The ball was not, in fact, made of elastic strands, but of only one strand, fine as a hair, and miles long. The girl unwound and unwound. Her cousins became bored and left in search of other games. And still the girl unwound the elastic string. The ball became smaller and smaller.

Then the ball began to move on its own in her hand. Startled, she dropped it to the ground and watched as the elastic, having achieved some critical point, began to unwind itself. Faster and faster the ball spun, the elastic hair spraying out around it like the Tasmanian Devil's wake until, finally, a tiny rubber ball popped out and bounced quietly away.

* * *

The bartender placed a Macallan in front of her. Neat, with a glass of water on the side. She took a sip. Grimaced. Looked up. And there was Jack.

"Hey, you," he said. It was as though no time at all had passed.

He asked what she was drinking. He ordered the same. Then: "Do you still have the Corrado?"

"Yes. How's Beauty?"

"She's fine. She's in storage. I take her out once in a while, when it's a beautiful sunny day."

"Isn't it always a beautiful sunny day in California?"

"It is," he agreed. "So, how's ___?"


Jack said nothing. He looked at the girl with his steel blue eyes for several minutes. Then, this time, he did do what she wanted him to do. He wrapped his arms around her. And for the first time in two years, the girl felt the golf ball stop spinning.

"I read The Velveteen Rabbit once a year, at Christmas, whether I want to or not," Jack told the girl, "And I never want to."

* * *

They talked on the phone nearly every night. For hours and hours. Until his cordless phone would run out of power. Then he'd call her back on his cell phone, just to say goodnight, and they'd talk for another hour. She, lying in bed, half asleep; he, pacing the floor of his kitchen, three thousand miles away.

There was a giddiness to their relationship. A kind of excitement she hadn't felt since highschool. This time, there were no taboos. There was no one to hurt. No one else, at least. It's not that there were no obstacles. There were — and are — and some of them are Very Bad. But the girl had known about the Very Bad Things since that summer at the Internet company. She learned more about them now.

She had Hope.

On the girl's birthday, last summer, Jack invited her to San Francisco for the weekend, and took her dancing at The Starlight Room. It was a magical night, and the girl felt just like Cinderella.

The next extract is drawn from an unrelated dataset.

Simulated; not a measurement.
{"film": "amorphous In–Ga–Zn oxide (In:Ga:Zn = 5:1:6)", "defect": "one added H", "method": "Plane-wave PAW DFT in VASP 6.6.1, with the potentials In_d, Ga_d_GW, Zn, O and H, at 450 eV, in a periodic amorphous cell of about 72 metal atoms, made self-consistent at the one k-point (¼, ¼, ¼). Each run begins with a rough one in PBEsol, which in a charged cell gives a BRMIX warning, as it starts from neutral atoms. Every run is a single point at a structure that r²SCAN relaxed in our DFT code, in a cell that a learned potential had quenched. A defect's structure is a minimum from a search about one site. It needn't be the lowest there, nor its charge the stable one. The cell has one defect for about 100 O, and a uniform background cancels any charge. Its O are matched to the perfect film's by the least movement, which also names any vacant site, and a distance from the defect is from the nearest of that site and its H. r²SCAN and LAK are meta-GGAs, and HSE06 is a screened hybrid. A quadrupole coupling, as NMR sees it, is C_Q = eQV_zz/h, where V_zz is the largest principal value in size of the electric field gradient at the nucleus, with the atoms at rest and no spin. η is that tensor's asymmetry, from 0 to 1, and near 1 the sign of C_Q means little. Q is 2.85783 for ²H, −25.58 for ¹⁷O, 772 for ¹¹⁵In, 107 for ⁷¹Ga and 122 for ⁶⁷Zn, in mb (Pyykkö, Mol. Phys. 116, 1328, 2018), the last good to 8%. The cores are frozen, so their polarisation is left out. The atoms described are any H, any hydroxyl's O, the nearest metal to any H on metal and, where electrons are trapped, the nearby metal or pair of metals whose spheres gain most s electrons in r²SCAN. Beside an H, those must also match the metals that hold the electrons in our DFT code. In a few per cent of traps, the second metal so chosen holds little of them. If that leaves no O or no metal, the most changed one is added, which is that within 4 Å whose 1s level the defect moves most, up or down. In, Ga and Zn count as bonded to O within 2.65, 2.35 and 2.5 Å, and to H within 2.45, 2.2 and 2.25, and H to O within 1.3.", "film's_making": "The film is modelled by 7 cubic, periodic and stoichiometric cells of 162 atoms, with no surface and no hydrogen of their own. A learned potential cooled each from a melt, at 10 K/ps from 1,900 to 700 K, at no pressure. 1 more of this film's cells was dropped for beginning to crystallise. r²SCAN relaxed the cells to zero pressure, though a cube keeps a shear stress of about 1 GPa, and aged them: it put a vacancy (neutral, and +2) or a proton at each O, or a hydride beside each metal atom, relaxed, undid that and relaxed again, and kept any form that was over 0.04 eV lower with no O–O or metal–metal bond. A wider search can still find lower ones. A sputtered or ALD film isn't made so, and its structure may differ.", "known_errors": "Against PySCF's r²SCAN with all electrons in 11 small molecules, the gradients at In, Ga and Zn were on average 10 to 12% too small with the usual potentials, and 2 to 4% with semicore ones, which free the next s and p shells. With either they were about 4% too small at O, and 3% too large at H. In four cells of amorphous InGaZnO₄, semicore potentials raised In's by 10%, Ga's by 9% and Zn's by 4%. No value here is corrected for that. In five defects' cells with the usual potentials, a cutoff of 600 eV or four k-points moved an element's in r²SCAN by under 1% on average. No larger cell was tried, and no second code has repeated a film.", "lab_check": "Against seven measured couplings of Zn, Ga and O in crystalline oxides and hydroxides, r²SCAN's median miss was 20%, which misses our bar of 15%, LAK's 20% and HSE06's 18%. r²SCAN's were 20 to 26% too small at three Ga, 43% at the one Zn, and up to 17% too large at three O. With semicore potentials, which we tried afterwards, its median miss was 18%. We found none at In or H, or in a film.", "series": "Quadrupole couplings: added H atoms in amorphous In–Ga–Zn oxide (In:Ga:Zn = 5:1:6)", "cell": {"name": "cell 2, site 109", "atoms_with_no_defect": "In30 Ga6 Zn36 O90", "side_Å": 12.76, "film's_density_g/cm³": 6.14}, "charge": "−1", "hydrogen_is": "a hydroxyl", "atoms_within_4_Å_of_the_defect_or_described_below,_by_their_numbers_in_this_cell,_xyz_in_Å": "H 162: 0.00 0.00 0.00; O 156: 0.20 -0.93 0.30; O 140: -0.02 1.46 -0.48; Zn 68: 2.21 -1.04 -0.12; Zn 57: 0.74 -0.69 2.27; Zn 67: -1.96 1.34 -0.91; Ga 31: 1.17 1.55 -1.84; O 86: -2.60 -0.53 -0.68; In 20: -1.52 -2.28 0.29; O 109: 2.14 -0.04 -1.86; O 111: 2.58 0.11 1.61; O 128: -0.10 -2.54 2.26; In 21: 0.09 3.44 0.32; In 4: -1.08 0.99 3.17; O 74: 1.90 -3.02 -0.46; O 115: -1.96 3.19 -0.22; O 90: -1.50 -3.02 -1.72; Zn 49: -2.73 -0.81 -2.63; O 154: -2.44 1.28 -2.82; O 110: 0.70 1.39 -3.63; O 152: 1.79 3.24 -1.50", "about_this_form": ["In r²SCAN this form's highest filled level lies over the conduction edge or within 0.3 eV of it, so in a larger cell the band may take its electrons.", "Its H is bonded as at charge +1, and metals nearby trap the two further electrons. In HSE06 such forms nearly always lie over their site's form at +1, even with the Fermi level at the conduction edge.", "The film doesn't go back once this defect is undone, so its changes include a lasting rearrangement."], "nuclei": [{"nucleus": "²H of atom 162", "is": "a hydroxyl's H", "neighbours_(and_how_many_O_each_metal_has)": "nearest O at 0.999 and 1.54 Å; its O has Zn at 2.05 Å (4 O), Zn at 2.06 Å (5 O), In at 2.18 Å (6 O)", "C_Q_MHz": {"r²SCAN": 0.191, "LAK": 0.188, "HSE06": 0.191}, "η": {"r²SCAN": 0.06, "LAK": 0.06, "HSE06": 0.06}}, {"nucleus": "¹⁷O of atom 156", "is": "a hydroxyl's O", "neighbours_(and_how_many_O_each_metal_has)": "Zn at 2.05 Å (4 O), Zn at 2.06 Å (5 O), In at 2.18 Å (6 O); H at 0.999 Å", "from_the_defect_Å": 1.0, "in_the_perfect_film": "Zn at 1.91 Å (4 O), In at 2.05 Å (5 O), In at 2.09 Å (5 O)", "moved_from_there_Å": 2.77, "in_the_perfect_film_in_r²SCAN": {"C_Q_MHz": 3.65, "η": 0.75}, "C_Q_MHz": {"r²SCAN": 3.84, "LAK": 3.85, "HSE06": 4.07}, "η": {"r²SCAN": 0.69, "LAK": 0.82, "HSE06": 0.66}}, {"nucleus": "¹¹⁵In of atom 4", "is": "a metal with a share of the trapped electrons", "neighbours": "O at 2.16, 2.19 and 2.21 Å; nearest metal Zn at 2.64 Å", "from_the_defect_Å": 3.49, "in_the_perfect_film": "O at 2.05, 2.09, 2.09, 2.12 and 2.25 Å; nearest metal Zn at 2.93 Å", "moved_from_there_Å": 0.87, "s_electrons_gained_in_r²SCAN": 0.25, "in_the_perfect_film_in_r²SCAN": {"C_Q_MHz": 151, "η": 0.33}, "C_Q_MHz": {"r²SCAN": -228, "LAK": -240, "HSE06": -245}, "η": {"r²SCAN": 0.55, "LAK": 0.5, "HSE06": 0.56}}], "other_atoms_within_4_Å": {"columns": "the atom (and its neighbours), its distance from the defect in Å, C_Q in MHz in the perfect film in r²SCAN, the same here in r²SCAN, LAK and HSE06, and η here in r²SCAN", "rows": ["O 140 (InGaZn) 1.54 3.19 3.05 2.91 3.20 0.30", "Zn 68 (5 O, was 4 O) 2.45 16.6 6.2 6.3 6.2 0.50", "Zn 57 (4 O) 2.48 23.1 25.7 25.2 24.7 0.39", "Zn 67 (5 O, was 4 O) 2.54 18.1 -19.1 -19.4 -19.7 0.98", "Ga 31 (4 O) 2.68 19.1 18.8 18.7 19.5 0.59", "O 86 (InZn3) 2.74 1.84 -2.17 -2.13 -2.17 0.77", "In 20 (6 O, was 5 O) 2.75 336 -149 -148 -157 0.10", "O 109 (InGaZn2) 2.83 -1.25 -1.73 -1.66 -1.83 0.31", "O 111 (InZn3) 3.04 -5.00 -4.69 -4.46 -5.01 0.30", "O 128 (In3Zn) 3.40 -2.42 2.82 2.66 3.03 0.48", "In 21 (6 O, was 5 O) 3.46 -147 260 259 273 0.32", "O 74 (InZn3) 3.60 2.81 1.68 1.58 1.77 0.27", "O 115 (In2Zn2) 3.75 -1.47 1.49 1.39 1.63 0.55", "O 90 (In2Zn) 3.79 4.49 4.46 3.95 4.79 0.48", "Zn 49 (4 O) 3.88 -21.5 -27.1 -27.5 -28.3 0.25", "O 154 (InZn3) 3.95 2.59 -3.03 -2.86 -3.21 0.93", "O 110 (GaZn3, was GaZn2) 3.95 2.29 -1.63 -1.53 -1.72 0.97", "O 152 (In2GaZn, was InGaZn2) 4.00 -2.88 3.40 3.28 3.51 0.93"]}, "run_times": ["r²SCAN ground state, with core levels and field gradients, in VASP, 2 runs (162 to 163 atoms): 551 to 599 s each on 16 vCPUs (AMD EPYC, Intel Xeon).", "LAK ground state, with core levels and field gradients, in VASP (163 atoms): 740 s on 16 vCPUs (AMD EPYC).", "HSE06 ground state, with core levels and field gradients, in VASP (163 atoms): 3,097 s on 16 vCPUs (Intel Xeon)."]}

Jack promised to take her to the opera, because she had never seen La Bohème.

They said that thing they never say. And the girl said to Jack, "This time, I choose you."

An invitation to a fall wedding on Toronto Island arrived in the girl's mailbox, and Jack agreed to be her escort. It had been several weeks since they had seen each other, and the girl couldn't wait to see him again, and to show him off to her friends.

And then something happened, something that had nothing to do with the girl, that she could neither help nor prevent, and the Very Bad Things resurfaced.

He called her and said, "I will not come."

Oh yeah, life goes on. Even after the thrill of living is gone. "I cannot bear this again," the girl thought. And so she wrote this story, to say, fuck you; and this story, to say, I understand; and this story, to say, but I'm not pining. And she promised herself that Jack would never make her cry again.

And then late one night the phone rang, and it was Jack. "How was the concert?" he asked. There was a note of sarcasm in his voice. Cleverness, wit, sarcasm; these were all qualities the girl sought out in her friends, and Jack had them in spades. But this time, something was different. It almost sounded like he was jealous.

And so they began to talk again. Infrequently, and on eggshells.

It was just after Christmas. They were talking about Stephen King and the Boston Red Sox. And the girl said, "So, my friend Sara is getting married in New York in March. You'll never guess what her fiancé's name is."


"Steven King."

"With a PH or a V?"

"With a V. But still, come on!"

Jack laughed.

The girl didn't want to ask, she didn't want to ask, she knew the answer would be no, and she didn't think she could bear it. But even the thinest sliver of Hope is nevertheless a sliver of Hope, and so she asked:

"Will you come dance with me?"

"No," he replied.

"Ouch," she said.

And then, a few weeks later, he called and said, "I will come dance with you."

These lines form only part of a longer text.